This is the first time we have done Operation Blackhawk in Nagambie, a two hour drive from home, although we have gone to a few different Operation Blackhawk events mainly at Wonga Park. This one is a little different to the ones we have done at Wonga Park. It is quite amazing that the team travel around Australia producing these events, and each one is so different, how they all pull together and get everything done is amazing, the hard work and effort that they put into each one, and the personal touches. This really does draw you back time and time again to these events.
We were also part of the OCR elite team (scary thoughts), and sometimes I do wonder why I signed us up for this (trying to gain that confidence that you are in fact good enough to be part of the team is just a little scary). Even with the sickness feeling in the pit of your stomach and the start and the self doubt that I shouldn't be part of this team. I do have to scythe best part of it, is that you get to go first, you don't have to worry about queues or getting held up, you can race against yourself and just keep going. I am lucky that I always have my support by my side, cheering me on and keeping me going.
There was a burped challenge for any obstacle not completed and I am proud that I only had one penalty, which of course was the monster wall at the end of the course. Dave just made it look so easy, pretty much running along the side of it, its as quite amazing really (there is a little sip of jealously there).
Unfortunately there was a slight change of location, so the layout of the course was a little difficult to navigate, but given the teams limited time scales of the change of location, they did a fantastic job with what they had, and still included all the major obstacles.
Since we spent two hours driving there and completed the course in order 1 hour (yeah, all I wanted to do), especially as apparently it on average takes about two hours to complete (this maybe a little different because of the different course). We hung around and helped out, Dave spent about 6 hours on the wall, helping people get over it (which was gave them a massive boost and sense of achievement, especially those that had their own self doubt (too heavy, they just can't do it or those that a scared of heights). I just handed out flyers, helped with the kids run and took some photos. It was the least we can do to help out.
After a nice early start with the alarm going off before 5am and a 2 hour drive ahead, you do have to question your own sanity. Why do we do this again, why do we get up at some silly time and drive to somewhere new and why do we put ourselves through it. I am not sure if it is because we are addicted or the fact that we really truly enjoy what we are doing and the feeling of achievement at completion. Really just having that sick feeling in the pit of your stomach at the start of ever race should be enough to out you off doing it again, the pre race nerves that the thought of being not far from a bathroom just fills you with fear, but somehow you get through it. The adrenaline pumps and you have started the race, there is no more time to think about how you are feeling just that fact that you just need to get on with it.

•••

- [WORK TO BE COMPLETED] According to the Operation Blackhawk race account, about how many hours did Dave spend on the wall helping people get over it?

- [SUPPLIED RECORDS]

•••

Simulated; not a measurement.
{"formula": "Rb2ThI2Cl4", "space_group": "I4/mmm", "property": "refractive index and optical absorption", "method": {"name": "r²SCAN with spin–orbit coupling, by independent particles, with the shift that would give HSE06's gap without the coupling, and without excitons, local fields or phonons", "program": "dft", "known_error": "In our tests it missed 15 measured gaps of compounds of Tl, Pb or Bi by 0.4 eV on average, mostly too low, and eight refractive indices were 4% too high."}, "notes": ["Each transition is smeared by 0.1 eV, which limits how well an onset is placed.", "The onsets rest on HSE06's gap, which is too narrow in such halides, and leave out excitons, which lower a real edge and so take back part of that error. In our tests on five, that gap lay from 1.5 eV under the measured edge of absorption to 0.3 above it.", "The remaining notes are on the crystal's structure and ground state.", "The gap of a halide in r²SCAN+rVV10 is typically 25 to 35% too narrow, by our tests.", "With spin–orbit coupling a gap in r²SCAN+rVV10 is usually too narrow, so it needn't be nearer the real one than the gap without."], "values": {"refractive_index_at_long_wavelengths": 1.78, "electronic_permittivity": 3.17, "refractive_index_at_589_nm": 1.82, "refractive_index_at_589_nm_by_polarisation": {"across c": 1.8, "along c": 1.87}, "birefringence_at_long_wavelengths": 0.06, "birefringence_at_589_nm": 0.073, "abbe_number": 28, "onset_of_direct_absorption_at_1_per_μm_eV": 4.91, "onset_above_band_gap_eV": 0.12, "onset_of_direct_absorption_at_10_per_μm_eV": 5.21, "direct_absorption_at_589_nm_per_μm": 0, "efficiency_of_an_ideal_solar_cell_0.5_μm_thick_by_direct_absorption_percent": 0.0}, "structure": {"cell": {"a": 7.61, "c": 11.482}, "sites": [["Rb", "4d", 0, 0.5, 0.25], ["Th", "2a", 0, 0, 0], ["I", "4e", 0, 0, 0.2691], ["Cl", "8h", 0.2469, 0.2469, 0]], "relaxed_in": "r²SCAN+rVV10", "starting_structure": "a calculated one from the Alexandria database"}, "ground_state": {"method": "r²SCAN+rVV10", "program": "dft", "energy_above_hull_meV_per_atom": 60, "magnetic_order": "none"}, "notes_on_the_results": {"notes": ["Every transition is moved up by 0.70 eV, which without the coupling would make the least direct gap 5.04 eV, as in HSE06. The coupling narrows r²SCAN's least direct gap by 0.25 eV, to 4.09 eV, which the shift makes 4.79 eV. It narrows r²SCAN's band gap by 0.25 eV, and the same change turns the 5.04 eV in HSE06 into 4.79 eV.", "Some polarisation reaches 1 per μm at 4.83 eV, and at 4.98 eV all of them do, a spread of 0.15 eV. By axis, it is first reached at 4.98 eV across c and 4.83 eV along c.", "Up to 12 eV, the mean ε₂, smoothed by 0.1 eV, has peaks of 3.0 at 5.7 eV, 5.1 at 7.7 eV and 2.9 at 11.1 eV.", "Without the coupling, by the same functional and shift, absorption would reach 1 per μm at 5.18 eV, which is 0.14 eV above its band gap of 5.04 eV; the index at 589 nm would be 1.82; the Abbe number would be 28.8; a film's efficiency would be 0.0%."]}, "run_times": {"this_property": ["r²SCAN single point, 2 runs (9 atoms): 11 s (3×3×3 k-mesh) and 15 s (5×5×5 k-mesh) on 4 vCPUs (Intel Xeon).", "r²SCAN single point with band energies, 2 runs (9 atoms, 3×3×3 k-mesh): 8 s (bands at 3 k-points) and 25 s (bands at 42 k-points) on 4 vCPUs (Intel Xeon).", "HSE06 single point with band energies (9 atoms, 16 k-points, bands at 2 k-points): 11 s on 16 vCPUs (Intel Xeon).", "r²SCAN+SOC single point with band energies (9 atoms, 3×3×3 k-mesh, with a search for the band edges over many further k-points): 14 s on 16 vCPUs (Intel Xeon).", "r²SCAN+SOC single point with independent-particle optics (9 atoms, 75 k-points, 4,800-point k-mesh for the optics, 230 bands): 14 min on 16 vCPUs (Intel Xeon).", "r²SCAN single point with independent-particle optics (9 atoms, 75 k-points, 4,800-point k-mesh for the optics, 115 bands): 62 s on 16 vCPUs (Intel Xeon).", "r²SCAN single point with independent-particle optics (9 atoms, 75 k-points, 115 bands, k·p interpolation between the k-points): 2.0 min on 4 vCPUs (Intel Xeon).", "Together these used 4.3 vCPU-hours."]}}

•••

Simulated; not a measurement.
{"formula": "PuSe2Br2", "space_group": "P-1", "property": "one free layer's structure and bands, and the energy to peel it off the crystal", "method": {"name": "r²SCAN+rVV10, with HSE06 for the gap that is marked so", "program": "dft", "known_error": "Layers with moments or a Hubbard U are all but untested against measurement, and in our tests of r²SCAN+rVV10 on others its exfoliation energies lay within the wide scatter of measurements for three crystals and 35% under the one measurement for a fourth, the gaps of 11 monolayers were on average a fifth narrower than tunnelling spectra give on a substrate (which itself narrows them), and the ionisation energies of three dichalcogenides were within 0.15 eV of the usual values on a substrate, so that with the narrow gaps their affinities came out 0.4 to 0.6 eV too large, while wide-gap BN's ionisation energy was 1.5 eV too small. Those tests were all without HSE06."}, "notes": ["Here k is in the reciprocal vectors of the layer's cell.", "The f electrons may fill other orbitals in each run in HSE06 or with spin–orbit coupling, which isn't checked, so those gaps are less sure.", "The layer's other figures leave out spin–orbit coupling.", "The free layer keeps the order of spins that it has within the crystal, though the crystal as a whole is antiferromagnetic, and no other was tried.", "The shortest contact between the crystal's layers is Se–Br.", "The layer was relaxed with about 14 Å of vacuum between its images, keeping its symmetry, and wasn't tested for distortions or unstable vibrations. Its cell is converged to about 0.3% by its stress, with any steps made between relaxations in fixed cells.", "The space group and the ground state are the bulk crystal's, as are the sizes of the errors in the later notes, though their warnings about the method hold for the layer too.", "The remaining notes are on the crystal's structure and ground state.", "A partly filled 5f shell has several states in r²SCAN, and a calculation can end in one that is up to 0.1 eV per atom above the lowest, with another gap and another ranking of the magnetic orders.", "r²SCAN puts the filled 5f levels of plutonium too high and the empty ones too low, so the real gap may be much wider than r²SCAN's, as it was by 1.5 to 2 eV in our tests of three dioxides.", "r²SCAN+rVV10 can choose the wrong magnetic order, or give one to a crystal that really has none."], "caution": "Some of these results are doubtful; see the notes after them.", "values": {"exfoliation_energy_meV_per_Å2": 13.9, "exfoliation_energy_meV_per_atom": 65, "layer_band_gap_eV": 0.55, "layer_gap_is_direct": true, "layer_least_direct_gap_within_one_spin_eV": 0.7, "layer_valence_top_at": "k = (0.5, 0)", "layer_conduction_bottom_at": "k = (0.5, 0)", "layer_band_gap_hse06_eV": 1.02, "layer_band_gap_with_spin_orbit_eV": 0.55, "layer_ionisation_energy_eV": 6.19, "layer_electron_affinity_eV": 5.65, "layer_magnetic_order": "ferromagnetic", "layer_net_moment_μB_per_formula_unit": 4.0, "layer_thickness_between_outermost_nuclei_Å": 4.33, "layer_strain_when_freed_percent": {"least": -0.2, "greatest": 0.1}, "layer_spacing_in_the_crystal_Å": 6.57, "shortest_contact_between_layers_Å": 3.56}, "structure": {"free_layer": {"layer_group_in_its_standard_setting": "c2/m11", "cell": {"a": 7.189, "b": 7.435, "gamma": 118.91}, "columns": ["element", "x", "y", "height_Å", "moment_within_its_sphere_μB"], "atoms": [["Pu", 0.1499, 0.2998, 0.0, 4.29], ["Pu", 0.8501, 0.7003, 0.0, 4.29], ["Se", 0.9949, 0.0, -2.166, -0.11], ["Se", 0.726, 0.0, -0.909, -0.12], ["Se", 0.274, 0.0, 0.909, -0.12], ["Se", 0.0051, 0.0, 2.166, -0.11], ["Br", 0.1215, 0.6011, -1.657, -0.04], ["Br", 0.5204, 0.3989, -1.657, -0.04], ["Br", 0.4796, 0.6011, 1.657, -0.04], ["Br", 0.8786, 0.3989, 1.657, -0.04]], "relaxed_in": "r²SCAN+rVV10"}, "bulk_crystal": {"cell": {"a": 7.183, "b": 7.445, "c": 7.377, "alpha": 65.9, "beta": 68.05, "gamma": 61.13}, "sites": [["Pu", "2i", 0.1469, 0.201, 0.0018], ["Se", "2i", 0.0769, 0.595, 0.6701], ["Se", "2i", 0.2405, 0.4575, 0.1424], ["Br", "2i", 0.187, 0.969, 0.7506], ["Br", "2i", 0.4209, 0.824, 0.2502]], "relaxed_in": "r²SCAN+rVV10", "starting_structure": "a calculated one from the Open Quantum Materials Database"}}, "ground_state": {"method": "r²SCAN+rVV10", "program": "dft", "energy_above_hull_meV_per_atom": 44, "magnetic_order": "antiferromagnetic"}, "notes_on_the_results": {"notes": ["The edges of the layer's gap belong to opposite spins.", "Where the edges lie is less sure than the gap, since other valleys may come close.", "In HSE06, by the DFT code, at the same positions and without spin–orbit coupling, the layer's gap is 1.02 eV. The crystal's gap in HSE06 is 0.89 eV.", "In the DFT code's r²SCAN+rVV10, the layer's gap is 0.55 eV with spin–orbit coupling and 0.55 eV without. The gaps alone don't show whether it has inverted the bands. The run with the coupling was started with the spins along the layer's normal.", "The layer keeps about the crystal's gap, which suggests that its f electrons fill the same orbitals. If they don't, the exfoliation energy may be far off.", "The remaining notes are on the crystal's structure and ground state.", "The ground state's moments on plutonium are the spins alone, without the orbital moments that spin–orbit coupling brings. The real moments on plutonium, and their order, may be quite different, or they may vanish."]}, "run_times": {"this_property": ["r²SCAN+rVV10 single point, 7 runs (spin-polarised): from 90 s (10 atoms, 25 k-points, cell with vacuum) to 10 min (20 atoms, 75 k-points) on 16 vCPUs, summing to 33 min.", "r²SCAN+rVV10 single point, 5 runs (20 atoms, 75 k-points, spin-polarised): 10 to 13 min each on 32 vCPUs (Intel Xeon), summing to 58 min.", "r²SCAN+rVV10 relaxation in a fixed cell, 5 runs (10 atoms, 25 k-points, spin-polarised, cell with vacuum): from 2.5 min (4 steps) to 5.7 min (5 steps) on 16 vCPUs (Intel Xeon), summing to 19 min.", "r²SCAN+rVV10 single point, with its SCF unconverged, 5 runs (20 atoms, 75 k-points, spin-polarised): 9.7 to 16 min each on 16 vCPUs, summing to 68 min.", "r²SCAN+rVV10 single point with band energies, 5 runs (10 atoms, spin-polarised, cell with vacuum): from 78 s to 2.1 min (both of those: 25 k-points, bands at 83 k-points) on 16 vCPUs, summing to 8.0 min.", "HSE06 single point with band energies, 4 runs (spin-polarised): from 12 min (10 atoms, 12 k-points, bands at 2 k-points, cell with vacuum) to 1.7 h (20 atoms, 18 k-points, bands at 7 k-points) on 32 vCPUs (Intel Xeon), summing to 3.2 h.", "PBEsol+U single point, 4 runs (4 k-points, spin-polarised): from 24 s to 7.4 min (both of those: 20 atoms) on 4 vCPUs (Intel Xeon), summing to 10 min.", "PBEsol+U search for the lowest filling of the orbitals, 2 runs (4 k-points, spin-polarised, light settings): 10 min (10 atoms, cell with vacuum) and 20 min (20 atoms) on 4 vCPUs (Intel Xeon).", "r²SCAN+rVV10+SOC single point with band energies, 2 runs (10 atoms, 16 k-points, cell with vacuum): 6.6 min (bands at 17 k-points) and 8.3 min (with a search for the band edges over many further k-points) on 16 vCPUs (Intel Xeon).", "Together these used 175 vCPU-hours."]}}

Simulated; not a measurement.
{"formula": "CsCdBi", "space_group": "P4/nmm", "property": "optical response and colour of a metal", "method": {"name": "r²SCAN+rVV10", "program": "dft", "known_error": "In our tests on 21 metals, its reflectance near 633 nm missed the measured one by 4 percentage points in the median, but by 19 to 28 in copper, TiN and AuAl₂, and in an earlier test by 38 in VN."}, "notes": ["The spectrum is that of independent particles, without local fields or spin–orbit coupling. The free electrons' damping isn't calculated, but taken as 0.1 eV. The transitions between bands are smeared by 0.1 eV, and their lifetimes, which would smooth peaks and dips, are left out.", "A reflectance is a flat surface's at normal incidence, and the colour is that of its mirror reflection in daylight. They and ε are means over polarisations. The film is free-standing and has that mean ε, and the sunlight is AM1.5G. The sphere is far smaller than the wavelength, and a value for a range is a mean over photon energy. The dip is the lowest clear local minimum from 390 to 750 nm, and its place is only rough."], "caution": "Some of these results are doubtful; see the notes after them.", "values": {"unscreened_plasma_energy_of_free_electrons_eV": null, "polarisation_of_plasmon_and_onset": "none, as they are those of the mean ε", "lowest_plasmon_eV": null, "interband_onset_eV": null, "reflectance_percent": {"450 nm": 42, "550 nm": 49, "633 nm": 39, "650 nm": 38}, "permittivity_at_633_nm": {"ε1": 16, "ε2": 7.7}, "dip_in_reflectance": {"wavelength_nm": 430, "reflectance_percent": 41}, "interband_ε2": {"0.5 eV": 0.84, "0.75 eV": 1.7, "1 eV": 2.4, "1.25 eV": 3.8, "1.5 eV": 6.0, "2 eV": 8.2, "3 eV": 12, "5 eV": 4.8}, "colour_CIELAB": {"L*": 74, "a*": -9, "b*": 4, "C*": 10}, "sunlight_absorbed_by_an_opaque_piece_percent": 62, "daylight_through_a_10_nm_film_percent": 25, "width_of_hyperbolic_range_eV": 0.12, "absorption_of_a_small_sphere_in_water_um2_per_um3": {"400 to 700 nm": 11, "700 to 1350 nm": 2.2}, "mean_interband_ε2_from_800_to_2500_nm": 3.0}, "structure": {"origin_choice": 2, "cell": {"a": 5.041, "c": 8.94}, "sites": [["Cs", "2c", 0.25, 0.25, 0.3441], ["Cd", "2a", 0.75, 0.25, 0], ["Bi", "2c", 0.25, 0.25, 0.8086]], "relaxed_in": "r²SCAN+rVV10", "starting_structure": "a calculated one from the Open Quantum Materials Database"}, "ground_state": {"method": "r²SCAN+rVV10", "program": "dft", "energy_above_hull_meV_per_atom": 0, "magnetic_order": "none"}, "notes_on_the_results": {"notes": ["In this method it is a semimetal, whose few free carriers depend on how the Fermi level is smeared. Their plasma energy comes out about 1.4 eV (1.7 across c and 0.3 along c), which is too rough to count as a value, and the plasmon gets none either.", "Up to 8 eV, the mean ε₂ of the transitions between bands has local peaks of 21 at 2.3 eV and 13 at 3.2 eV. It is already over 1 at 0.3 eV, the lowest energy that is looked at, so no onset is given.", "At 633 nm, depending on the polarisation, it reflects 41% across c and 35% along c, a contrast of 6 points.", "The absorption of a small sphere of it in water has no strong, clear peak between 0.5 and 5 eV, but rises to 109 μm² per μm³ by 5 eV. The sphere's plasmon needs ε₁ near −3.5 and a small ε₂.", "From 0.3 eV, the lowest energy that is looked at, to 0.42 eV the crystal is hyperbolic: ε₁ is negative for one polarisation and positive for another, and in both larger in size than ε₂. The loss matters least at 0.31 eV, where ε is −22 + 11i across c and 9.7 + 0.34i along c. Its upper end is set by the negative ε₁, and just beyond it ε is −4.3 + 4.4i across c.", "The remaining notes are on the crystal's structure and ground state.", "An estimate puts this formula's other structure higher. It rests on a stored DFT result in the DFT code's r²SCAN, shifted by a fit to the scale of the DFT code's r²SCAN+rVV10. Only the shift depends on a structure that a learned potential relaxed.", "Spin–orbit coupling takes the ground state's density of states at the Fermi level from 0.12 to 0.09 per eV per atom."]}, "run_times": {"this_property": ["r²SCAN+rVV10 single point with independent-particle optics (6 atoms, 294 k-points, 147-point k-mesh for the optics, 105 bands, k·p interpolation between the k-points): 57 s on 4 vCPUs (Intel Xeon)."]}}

•••

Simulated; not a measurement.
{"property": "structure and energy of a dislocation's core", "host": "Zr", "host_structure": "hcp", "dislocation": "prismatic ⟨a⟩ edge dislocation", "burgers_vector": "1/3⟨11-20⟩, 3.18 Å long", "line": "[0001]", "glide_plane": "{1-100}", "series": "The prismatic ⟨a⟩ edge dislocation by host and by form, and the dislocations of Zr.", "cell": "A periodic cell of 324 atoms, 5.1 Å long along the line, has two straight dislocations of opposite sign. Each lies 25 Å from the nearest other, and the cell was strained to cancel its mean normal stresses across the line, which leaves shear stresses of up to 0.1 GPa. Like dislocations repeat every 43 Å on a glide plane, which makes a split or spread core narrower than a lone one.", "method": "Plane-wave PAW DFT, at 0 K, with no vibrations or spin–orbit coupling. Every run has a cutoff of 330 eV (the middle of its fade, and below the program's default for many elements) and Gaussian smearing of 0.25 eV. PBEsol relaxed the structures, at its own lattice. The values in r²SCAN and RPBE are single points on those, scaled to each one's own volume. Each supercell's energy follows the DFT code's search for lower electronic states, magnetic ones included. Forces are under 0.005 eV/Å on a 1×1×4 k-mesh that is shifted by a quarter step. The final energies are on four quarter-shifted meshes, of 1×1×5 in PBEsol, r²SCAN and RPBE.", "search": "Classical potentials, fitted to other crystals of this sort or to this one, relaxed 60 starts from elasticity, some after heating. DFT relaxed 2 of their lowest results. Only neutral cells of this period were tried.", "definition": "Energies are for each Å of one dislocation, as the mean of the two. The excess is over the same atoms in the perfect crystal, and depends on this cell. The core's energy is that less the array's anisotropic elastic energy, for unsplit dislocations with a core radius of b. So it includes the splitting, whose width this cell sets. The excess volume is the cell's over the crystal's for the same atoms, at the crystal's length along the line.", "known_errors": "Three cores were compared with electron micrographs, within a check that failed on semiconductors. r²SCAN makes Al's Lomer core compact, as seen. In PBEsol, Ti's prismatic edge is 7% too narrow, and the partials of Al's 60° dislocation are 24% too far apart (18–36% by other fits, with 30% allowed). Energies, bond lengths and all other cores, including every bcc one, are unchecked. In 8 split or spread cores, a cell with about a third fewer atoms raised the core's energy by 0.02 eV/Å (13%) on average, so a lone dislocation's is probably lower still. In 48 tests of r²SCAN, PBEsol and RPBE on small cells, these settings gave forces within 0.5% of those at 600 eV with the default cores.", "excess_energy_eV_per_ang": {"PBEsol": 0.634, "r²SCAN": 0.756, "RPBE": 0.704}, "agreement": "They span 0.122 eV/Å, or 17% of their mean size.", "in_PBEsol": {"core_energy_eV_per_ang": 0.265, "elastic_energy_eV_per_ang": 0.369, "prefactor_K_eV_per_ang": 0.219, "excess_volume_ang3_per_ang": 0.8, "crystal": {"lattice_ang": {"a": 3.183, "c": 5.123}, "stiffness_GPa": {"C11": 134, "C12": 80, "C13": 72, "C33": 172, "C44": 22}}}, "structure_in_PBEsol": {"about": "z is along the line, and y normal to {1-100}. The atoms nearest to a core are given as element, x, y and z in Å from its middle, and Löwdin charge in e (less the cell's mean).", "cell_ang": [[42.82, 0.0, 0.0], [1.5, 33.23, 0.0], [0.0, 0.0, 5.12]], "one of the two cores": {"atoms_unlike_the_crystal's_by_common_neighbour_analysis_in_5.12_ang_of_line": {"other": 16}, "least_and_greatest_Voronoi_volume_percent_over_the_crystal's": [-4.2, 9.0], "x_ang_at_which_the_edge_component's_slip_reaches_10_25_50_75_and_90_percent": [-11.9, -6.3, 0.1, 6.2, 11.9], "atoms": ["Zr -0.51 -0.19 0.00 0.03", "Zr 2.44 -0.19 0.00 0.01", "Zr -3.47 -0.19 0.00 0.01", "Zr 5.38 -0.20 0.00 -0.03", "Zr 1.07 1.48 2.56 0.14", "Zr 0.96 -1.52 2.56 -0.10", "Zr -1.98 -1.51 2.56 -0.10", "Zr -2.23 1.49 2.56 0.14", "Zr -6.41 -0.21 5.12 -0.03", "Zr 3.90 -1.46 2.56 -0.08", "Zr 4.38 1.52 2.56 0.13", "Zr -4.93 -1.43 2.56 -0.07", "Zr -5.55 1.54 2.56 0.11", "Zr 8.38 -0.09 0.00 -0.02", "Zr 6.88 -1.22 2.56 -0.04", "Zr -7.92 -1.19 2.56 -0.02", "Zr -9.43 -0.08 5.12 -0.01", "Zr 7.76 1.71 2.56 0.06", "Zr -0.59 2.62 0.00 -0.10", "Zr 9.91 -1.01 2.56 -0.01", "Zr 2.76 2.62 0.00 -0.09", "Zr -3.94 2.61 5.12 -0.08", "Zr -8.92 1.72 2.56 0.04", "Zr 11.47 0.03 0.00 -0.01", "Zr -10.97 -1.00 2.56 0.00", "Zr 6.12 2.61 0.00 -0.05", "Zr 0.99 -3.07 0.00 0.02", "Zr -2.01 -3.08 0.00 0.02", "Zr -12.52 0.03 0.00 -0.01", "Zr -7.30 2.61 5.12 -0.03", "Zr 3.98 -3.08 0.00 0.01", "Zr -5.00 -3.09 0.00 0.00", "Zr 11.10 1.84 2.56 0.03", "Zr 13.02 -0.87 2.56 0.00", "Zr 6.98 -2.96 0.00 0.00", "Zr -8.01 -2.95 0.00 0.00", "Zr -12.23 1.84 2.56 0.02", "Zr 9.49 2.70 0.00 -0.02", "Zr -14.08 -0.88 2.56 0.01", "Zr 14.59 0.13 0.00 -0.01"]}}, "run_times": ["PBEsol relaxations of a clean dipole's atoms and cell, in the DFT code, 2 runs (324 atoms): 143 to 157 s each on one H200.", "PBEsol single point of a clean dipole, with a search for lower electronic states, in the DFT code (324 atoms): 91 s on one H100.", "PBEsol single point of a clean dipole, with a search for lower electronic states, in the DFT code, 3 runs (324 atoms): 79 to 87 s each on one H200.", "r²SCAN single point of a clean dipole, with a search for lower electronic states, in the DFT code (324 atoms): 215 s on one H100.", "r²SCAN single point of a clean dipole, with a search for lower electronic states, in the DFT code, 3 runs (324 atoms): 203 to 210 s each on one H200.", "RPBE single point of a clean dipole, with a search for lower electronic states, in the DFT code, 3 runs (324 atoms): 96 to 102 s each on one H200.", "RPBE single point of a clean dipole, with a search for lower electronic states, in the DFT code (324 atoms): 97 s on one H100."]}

•••

- [EXPECTED ANSWER] About 6 hours.